In his lecture on the Victorian Age, Dale Ahlquist states that it was a period of the victory of the rich over the poor, as well as a period characterized by Utilitarianism. This philosophy was responsible for "aetheist industrialism." In addition, Utilitarianism, Ahlquist states, hinted at not "allowing the unfit to survive."
Dickens, however, sympathized with the desolate and the oppressed. In the grey atmosphere of almost gothic tones with Satis House and the marshes, Dickens injects the warmth and glow of the love at the forge and the friendship that develops between Pip and Herbert. That good can overcome evil is thematically developed with the emergence of the goodly characters Joe and Magwitch, who prove themselves nobler than any of the rich. (While the spiritually devastated Miss Havisham repents of her evil intentions against Pip, begging for forgiveness, she does perish.) Finally, in the Third Stage, Pip learns the true values of life: love and family and friends.
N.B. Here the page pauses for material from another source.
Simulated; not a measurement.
{"property": "how strain changes a point defect's energies", "host": "α-quartz", "formula": "SiO2", "defect": "Pd on a site of Si", "symbol": "Pd_Si", "method": "Plane-wave PAW DFT, in a supercell of 144 sites with one k-point away from Γ, Gaussian smearing of 0.01 eV and no symmetry, at 0 K and without vibrations, dispersion or spin–orbit coupling. Each charge starts from its own lowest site, structure and spin, which a search of many sites, rebonded shapes and random moves had found in r²SCAN and HSE06, without strain. HSE06 relaxed the atoms to 0.005 eV/Å without strain, and to 0.01 at each strain of the series. DD-r²SCAN, r²SCAN and HSEsol each moved the atoms again, without strain. Each method has its own lattice and elastic constants, and its cutoff's middle is 510 eV in HSE06, 570 eV in DD-r²SCAN, 570 eV in r²SCAN and 570 eV in HSEsol. DD-r²SCAN is a dielectric-dependent global hybrid on r²SCAN, whose 41.7% of exact exchange is the inverse of r²SCAN's optical permittivity. G₀W₀ gives only the slope of the host's gap, on r²SCAN's orbitals and lattice and among 4×4×2 k-points, and warned that its gap or screening isn't converged. Each relaxed cell was searched for lower electronic states, with an open shell's net spin held. A strained one starts from the unstrained structure and magnetic order, so another form may come lower under strain. Dipoles come from the stress less the perfect supercell's, averaged over the defect's own symmetry. Charged formation energies have Kumagai and Oba's correction, with r²SCAN's static permittivity and its slope in the strain. Their dipoles take the band edge's own slope, in place of the program's estimated offset.", "known_error": "Against measurements, and as a share of their mean size, HSE06 missed the volumes of 12 dopants in Si, Ge, GaAs and diamond by 20% on average, the pressure shifts of 16 levels in Si, Ge, GaAs and InP by 19%, and the traceless dipoles of 6 defects in Si and diamond by 26%, with every clear sign right. Most of those levels' shifts are largely the band's own. No other host was checked, and so no oxide or nitride.", "definitions": "Strain and stress are positive in tension. The conventional cell's a lies along x and its b in the plane of x and y, and tensors are listed as xx, yy, zz, yz, xz and xy. The elastic dipole is minus the formation energy's slope in the strain, with the atoms' chemical potentials fixed. The relaxation volume is that energy's slope in the pressure, where 1 Å³ is 6.24 meV/GPa. It's the crystal's change of volume at a fixed number of sites. A charged defect's values depend on where its electrons go, and have the Fermi level tied to the valence band's top unless they name the conduction band. Where a strain splits either edge, dipoles and slopes take its mean, while the series takes the highest valence state and the lowest conduction one. Under biaxial strain the crystal is a film on the named plane with a free face, and under uniaxial stress a bar along the named direction with free sides, both by linear elasticity. Slopes are for the printed orientation under each equivalent plane or direction. The series takes at each sign the one that lowers the energy most, as if the defect could turn. Each charge is oriented and turned by itself, so the difference of two charges' printed slopes needn't be a level's. The values hold only for the printed form and its copies under the host's symmetry. Any form on an unlike site or along an unlike bond wasn't strained, though it can lie close in energy and have slopes of the other sign.", "notes": ["At the charge 0: Another spin lay close in the search, so the spin is uncertain.", "By the search it can also take the charge -3 and -2, at which it wasn't strained.", "All the methods share a supercell and k-point that needn't have the host's symmetry. Where an unpaired electron has nearly equal orbitals to choose from, that can pick one or turn the dipole.", "DD-r²SCAN has no value for the charge +1, since its spin was shared out differently."], "host_crystal": {"space_group": "P3_221", "a_b_c_Å": {"HSE06": [4.982, 4.982, 5.467], "DD-r²SCAN": [4.904, 4.904, 5.392], "r²SCAN": [4.919, 4.919, 5.416], "HSEsol": [4.932, 4.932, 5.418]}, "volume_per_atom_Å3": {"HSE06": 13.06, "DD-r²SCAN": 12.48, "r²SCAN": 12.61, "HSEsol": 12.68}, "bulk_modulus_GPa": {"HSE06": 32, "DD-r²SCAN": 36, "r²SCAN": 38, "HSEsol": 31}, "elastic_constants_in_HSE06_GPa": {"C11": 87, "C12": -3, "C13": 7, "C14": 20, "C24": -20, "C33": 94, "C44": 55, "C56": 20, "C66": 45}, "band_gap_eV": {"HSE06": 7.7, "DD-r²SCAN": 10.63, "r²SCAN": 6.61, "HSEsol": 7.73}, "gap_under_pressure_meV_per_GPa": {"HSE06": 105.0, "DD-r²SCAN": 129.0, "r²SCAN": 93.1, "HSEsol": 104.0, "G₀W₀": 77.2}, "dipole_to_add_per_unit_charge_for_the_conduction_band_in_HSE06_eV": [3.5, 3.5, 3.0, 0.0, 0.0, 0.0]}, "states": [{"charge": 1, "net_spin_μB": 1, "structure_in_HSE06": {"point_group_within_0.04_Å": "1", "in_words": "One Pd has 4 O at 1.82 to 1.88 Å, and lies 0.15 Å from a site of Si, which in the perfect crystal has 4 neighbours at a mean 1.61 Å. The host's other largest moves are O by 0.49 Å, O by 0.48 Å, O by 0.42 Å and O by 0.39 Å. The largest moments, in μB, are 0.32 on Pd, 0.26 on O and 0.25 on O.", "nearest_atoms_Å": ["Pd 0.00 0.00 0.00", "O 0.03 -1.08 -1.47", "O -0.91 -0.48 1.50", "O -0.02 1.58 -1.02", "O 1.41 0.77 0.97"]}, "Bader_charges_and_volumes_in_HSE06": "Pd +1.62 e and 15.2 Å³; the perfect host's O -1.68 e and 18.2 Å³; the perfect host's Si +3.35 e and 2.7 Å³", "elastic_dipole_eV": {"HSE06": [-4.9, -1.3, 5.1, 0.1, -0.1, 2.7], "r²SCAN": [-3.6, -1.3, 6.4, 0.1, -0.1, 1.7], "HSEsol": [-4.7, -1.7, 5.3, 0.1, -0.1, 2.3]}, "relaxation_volume_Å3": {"HSE06": -3.8, "r²SCAN": -0.2, "HSEsol": -4.1}, "relaxation_volume_with_the_Fermi_level_at_the_conduction_band_Å3": {"HSE06": 13.1, "r²SCAN": 14.8, "HSEsol": 12.6}, "slopes_of_the_formation_energy": {"meV_per_%_of_biaxial_strain": {"(0 0 1)": {"HSE06": 70, "r²SCAN": 64, "HSEsol": 70}}, "meV_per_%_of_strain_under_uniaxial_stress": {"[1 0 0]": {"HSE06": 52, "r²SCAN": 40, "HSEsol": 49}, "[1 1 0]": {"HSE06": -1, "r²SCAN": 2, "HSEsol": 0}, "[0 1 0]": {"HSE06": 48, "r²SCAN": 37, "HSEsol": 45}}}}, {"charge": 0, "net_spin_μB": 2, "structure_in_HSE06": {"point_group_within_0.04_Å": "1", "in_words": "One Pd has 4 O at 1.89 to 1.90 Å, and lies on a site of Si, which in the perfect crystal has 4 neighbours at a mean 1.61 Å. The host's other largest moves are O by 0.64 Å, O by 0.61 Å, O by 0.47 Å and O by 0.45 Å. The largest moments, in μB, are 0.87 on Pd, 0.26 on O, 0.26 on O and 0.25 on O.", "nearest_atoms_Å": ["Pd 0.00 0.00 0.00", "O 0.02 1.53 -1.12", "O 1.37 0.79 1.06", "O -0.21 -1.33 -1.33", "O -1.00 -0.79 1.40"]}, "Bader_charges_and_volumes_in_HSE06": "Pd +1.49 e and 15.8 Å³", "elastic_dipole_eV": {"HSE06": [-3.9, 1.4, 6.3, -0.7, 1.9, 4.3], "DD-r²SCAN": [-3.3, 1.1, 6.8, -0.9, 2.2, 3.6], "r²SCAN": [-2.6, 1.1, 6.7, -0.7, 1.7, 3.0], "HSEsol": [-3.7, 1.1, 6.3, -0.7, 1.9, 3.9]}, "relaxation_volume_Å3": {"HSE06": 4.6, "DD-r²SCAN": 5.1, "r²SCAN": 5.4, "HSEsol": 4.3}, "slopes_of_the_formation_energy": {"meV_per_%_of_biaxial_strain": {"(0 0 1)": {"HSE06": 34, "DD-r²SCAN": 33, "r²SCAN": 31, "HSEsol": 34}}, "meV_per_%_of_strain_under_uniaxial_stress": {"[1 0 0]": {"HSE06": 42, "DD-r²SCAN": 35, "r²SCAN": 32, "HSEsol": 39}, "[1 1 0]": {"HSE06": -29, "DD-r²SCAN": -24, "r²SCAN": -22, "HSEsol": -27}, "[0 1 0]": {"HSE06": 37, "DD-r²SCAN": 31, "r²SCAN": 28, "HSEsol": 34}}}}, {"charge": -1, "net_spin_μB": 1, "structure_in_HSE06": {"point_group_within_0.04_Å": "2", "in_words": "One Pd has 4 O at 1.93 to 1.94 Å, and lies 0.25 Å from a site of Si, which in the perfect crystal has 4 neighbours at a mean 1.61 Å. One O lies between the sites, with 1 Si at 1.57 Å and 1 Pd at 1.93 Å. A second has the same distances. A site of O, which in the perfect crystal has 2 neighbours at a mean 1.61 Å, is empty, with 1 Pd at 1.48 Å and 1 Si at 1.88 Å from its middle. A site of O, which in the perfect crystal has 2 neighbours at a mean 1.61 Å, is empty, with 1 Pd at 1.48 Å and 1 Si at 1.87 Å from its middle. The host's other largest moves are O by 0.58 Å, O by 0.57 Å, O by 0.46 Å and O by 0.46 Å. The largest moments, in μB, are 0.64 on Pd, 0.14 on O and 0.14 on O.", "nearest_atoms_Å": ["Pd -0.20 0.35 0.00", "O -1.62 -0.82 0.58", "O 1.52 0.99 -0.57", "Si -2.04 -1.58 1.89", "Si 2.38 0.98 -1.89", "O -1.21 0.77 -1.60", "O -0.06 1.43 1.60", "O 1.99 2.20 -2.87", "O -2.90 -0.62 2.87"]}, "Bader_charges_and_volumes_in_HSE06": "Pd +1.41 e and 17.6 Å³; O -1.42 e and 17.0 Å³; O -1.42 e and 17.0 Å³", "elastic_dipole_eV": {"HSE06": [6.2, 2.0, 5.2, 2.4, 4.2, 3.6], "DD-r²SCAN": [5.7, 2.9, 3.2, 1.2, 2.0, 2.4], "r²SCAN": [5.6, 3.3, 2.1, 0.9, 1.5, 2.0], "HSEsol": [5.7, 2.8, 4.7, 2.0, 3.4, 2.5]}, "relaxation_volume_Å3": {"HSE06": 22.2, "DD-r²SCAN": 17.7, "r²SCAN": 15.9, "HSEsol": 22.5}, "relaxation_volume_with_the_Fermi_level_at_the_conduction_band_Å3": {"HSE06": 5.4, "DD-r²SCAN": -3.0, "r²SCAN": 0.9, "HSEsol": 5.9}, "slopes_of_the_formation_energy": {"meV_per_%_of_biaxial_strain": {"(0 0 1)": {"HSE06": -74, "DD-r²SCAN": -80, "r²SCAN": -83, "HSEsol": -79}}, "meV_per_%_of_strain_under_uniaxial_stress": {"[1 0 0], [1 1 0]": {"HSE06": -48, "DD-r²SCAN": -45, "r²SCAN": -45, "HSEsol": -43}, "[0 1 0]": {"HSE06": -11, "DD-r²SCAN": -12, "r²SCAN": -14, "HSEsol": -19}}}}], "levels": [{"transition": "(+1/0)", "above_the_valence_band_eV": {"HSE06": 0.84, "r²SCAN": 0.42, "HSEsol": 0.9}, "growth_of_its_distance_from_the_valence_band_meV_per_GPa": {"HSE06": 53, "r²SCAN": 35, "HSEsol": 52}, "growth_of_its_distance_from_the_conduction_band_meV_per_GPa": {"HSE06": 53, "r²SCAN": 58, "HSEsol": 52}}, {"transition": "(0/-1)", "above_the_valence_band_eV": {"HSE06": 2.7, "DD-r²SCAN": 4.05, "r²SCAN": 2.31, "HSEsol": 2.78}, "growth_of_its_distance_from_the_valence_band_meV_per_GPa": {"HSE06": 110, "DD-r²SCAN": 79, "r²SCAN": 65, "HSEsol": 114}, "growth_of_its_distance_from_the_conduction_band_meV_per_GPa": {"HSE06": -5, "DD-r²SCAN": 50, "r²SCAN": 28, "HSEsol": -10}}], "agreement_of_the_methods": "Each of the defect's volumes and slopes has 3 to 4 methods. Of the 19 that aren't close to zero, they differ on the sign of 2 (the volume of the charge -1 at the conduction band and the shift of (0/-1) from the conduction band), and their range is a median 23% of the largest size. They agree on the order of the charges' volumes.", "series_in_HSE06": {"hydrostatic_pressure": {"volume_change_%": [-1.5, 0.0, 1.5], "pressure_GPa": [0.52, 0.0, -0.45], "band_gap_eV": [7.754, 7.702, 7.649], "charge_+1": {"change_in_formation_energy_meV": [-9, 0, 17], "the_same_at_the_conduction_band_meV": [43, 0, -36], "mean_distance_from_Pd_to_its_4_nearest_O_Å": [1.851, 1.853, 1.854]}, "charge_0": {"change_in_formation_energy_meV": [15, 0, -11], "mean_distance_from_Pd_to_its_4_nearest_O_Å": [1.894, 1.895, 1.897]}, "charge_-1": {"change_in_formation_energy_meV": [62, 0, -66], "mean_distance_from_Pd_to_its_4_nearest_O_Å": [1.939, 1.932, 1.927]}, "(+1/0)_above_the_valence_band_eV": [0.861, 0.837, 0.808], "(0/-1)_above_the_valence_band_eV": [2.745, 2.698, 2.643]}, "biaxial_strain_on_(0 0 1)": {"strain_%": [-2.0, -1.0, 0.0, 1.0, 2.0], "stress_GPa": [-1.82, -0.88, 0.0, 0.78, 1.53], "volume_change_per_unit_strain": 1.85, "band_gap_eV": [7.834, 7.768, 7.702, 7.633, 7.55], "rise_of_the_valence_top_beyond_its_mean_slope_meV": [-1, -1, 0, 4, 21], "charge_+1": {"change_in_formation_energy_meV": [-136, -69, 0, 75, 170], "the_same_at_the_conduction_band_meV": [-5, -3, 0, 6, 18], "mean_distance_from_Pd_to_its_4_nearest_O_Å": [1.849, 1.851, 1.853, 1.854, 1.856]}, "charge_0": {"change_in_formation_energy_meV": [-65, -34, 0, 37, 79], "mean_distance_from_Pd_to_its_4_nearest_O_Å": [1.892, 1.893, 1.895, 1.898, 1.9]}, "charge_-1": {"change_in_formation_energy_meV": [157, 76, 0, -68, -124], "mean_distance_from_Pd_to_its_4_nearest_O_Å": [1.935, 1.934, 1.932, 1.931, 1.931]}, "(+1/0)_above_the_valence_band_eV": [0.909, 0.872, 0.837, 0.799, 0.746], "(0/-1)_above_the_valence_band_eV": [2.92, 2.807, 2.698, 2.592, 2.494]}, "uniaxial_stress_along_[1 0 0]_unless_another_is_named": {"strain_%": [-1.0, 0.0, 1.0], "stress_GPa": [-0.8, 0.0, 0.8], "volume_change_per_unit_strain": 0.89, "band_gap_eV": [7.733, 7.702, 7.657], "rise_of_the_valence_top_beyond_its_mean_slope_meV": [0, 0, 13], "charge_+1": {"direction": ["[1 0 0]", null, "[1 1 0]"], "change_in_formation_energy_meV": [-52, 0, 8], "the_same_at_the_conduction_band_meV": [-22, 0, -38], "mean_distance_from_Pd_to_its_4_nearest_O_Å": [1.852, 1.853, 1.854]}, "charge_0": {"direction": ["[1 0 0]", null, "[1 1 0]"], "change_in_formation_energy_meV": [-41, 0, -33], "mean_distance_from_Pd_to_its_4_nearest_O_Å": [1.894, 1.895, 1.895]}, "charge_-1": {"direction": ["[0 1 0]", null, "[1 0 0]"], "change_in_formation_energy_meV": [17, 0, -63], "mean_distance_from_Pd_to_its_4_nearest_O_Å": [1.933, 1.932, 1.93]}, "(+1/0)_above_the_valence_band_eV": [0.848, 0.837, 0.796], "(0/-1)_above_the_valence_band_eV": [2.755, 2.698, 2.668]}}, "run_times": ["HSE06 relaxation and search for lower states of the perfect supercell, in the DFT code (144 atoms): 24 s on one H200.", "HSE06 relaxation and search for lower states, in the DFT code, 3 runs (144 atoms): 31 to 49 s each on one H100.", "HSE06 relaxations and searches for lower states under strain of the perfect supercell, in the DFT code, 2 runs (144 atoms): 36 to 37 s each on one H100.", "HSE06 relaxations and searches for lower states under strain of the perfect supercell, in the DFT code, 3 runs (144 atoms): 38 to 68 s each on one H200.", "HSE06 relaxations and searches for lower states under strain, in the DFT code, 3 runs (144 atoms): 159 to 229 s each on one H100.", "DD-r²SCAN relaxation and search for lower states of the perfect supercell, in the DFT code (144 atoms): 47 s on one H200.", "DD-r²SCAN relaxation and search for lower states, in the DFT code, 3 runs (144 atoms): 49 to 205 s each on one H100.", "r²SCAN relaxation and search for lower states of the perfect supercell, in the DFT code (144 atoms): 97 s on 8 vCPUs (AMD EPYC).", "r²SCAN relaxation and search for lower states, in the DFT code, 3 runs (144 atoms): 207 to 270 s each on 8 vCPUs (AMD EPYC, Intel Xeon).", "HSEsol relaxation and search for lower states of the perfect supercell, in the DFT code (144 atoms): 46 s on one H200.", "HSEsol relaxation and search for lower states, in the DFT code, 3 runs (144 atoms): 46 to 53 s each on one H100."]}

Thus, the strong atmosphere of "Great Expectations" is created in the tension between the grey Utilitarism philosophy/Darwinism of the Victorian Age in conflict with Dickens's belief in the basic goodness and worth of the "uncommonly good"--as Joe once calls little Pip--"common" people--as Estella derides Pip.
If you are referring to the opening of the book, Dickens' sets the novel's bleak mood at the very beginning. He describes the isolated marsh near which Pip lives, the grey weather, the cemetery with Pip's parents' and little deceased siblings' graves, and the ominous convict.
Throughout the novel, Dickens follows this pattern by using weather, time of day or night, and morbid locations (Miss Havisham's house, the cemetery, and later debtor's prison) to reflect the harsh times in Pip's life. While the novel does end on a more positive note, overall, its atmosphere reflects struggle from birth to live in an often unforgiving world.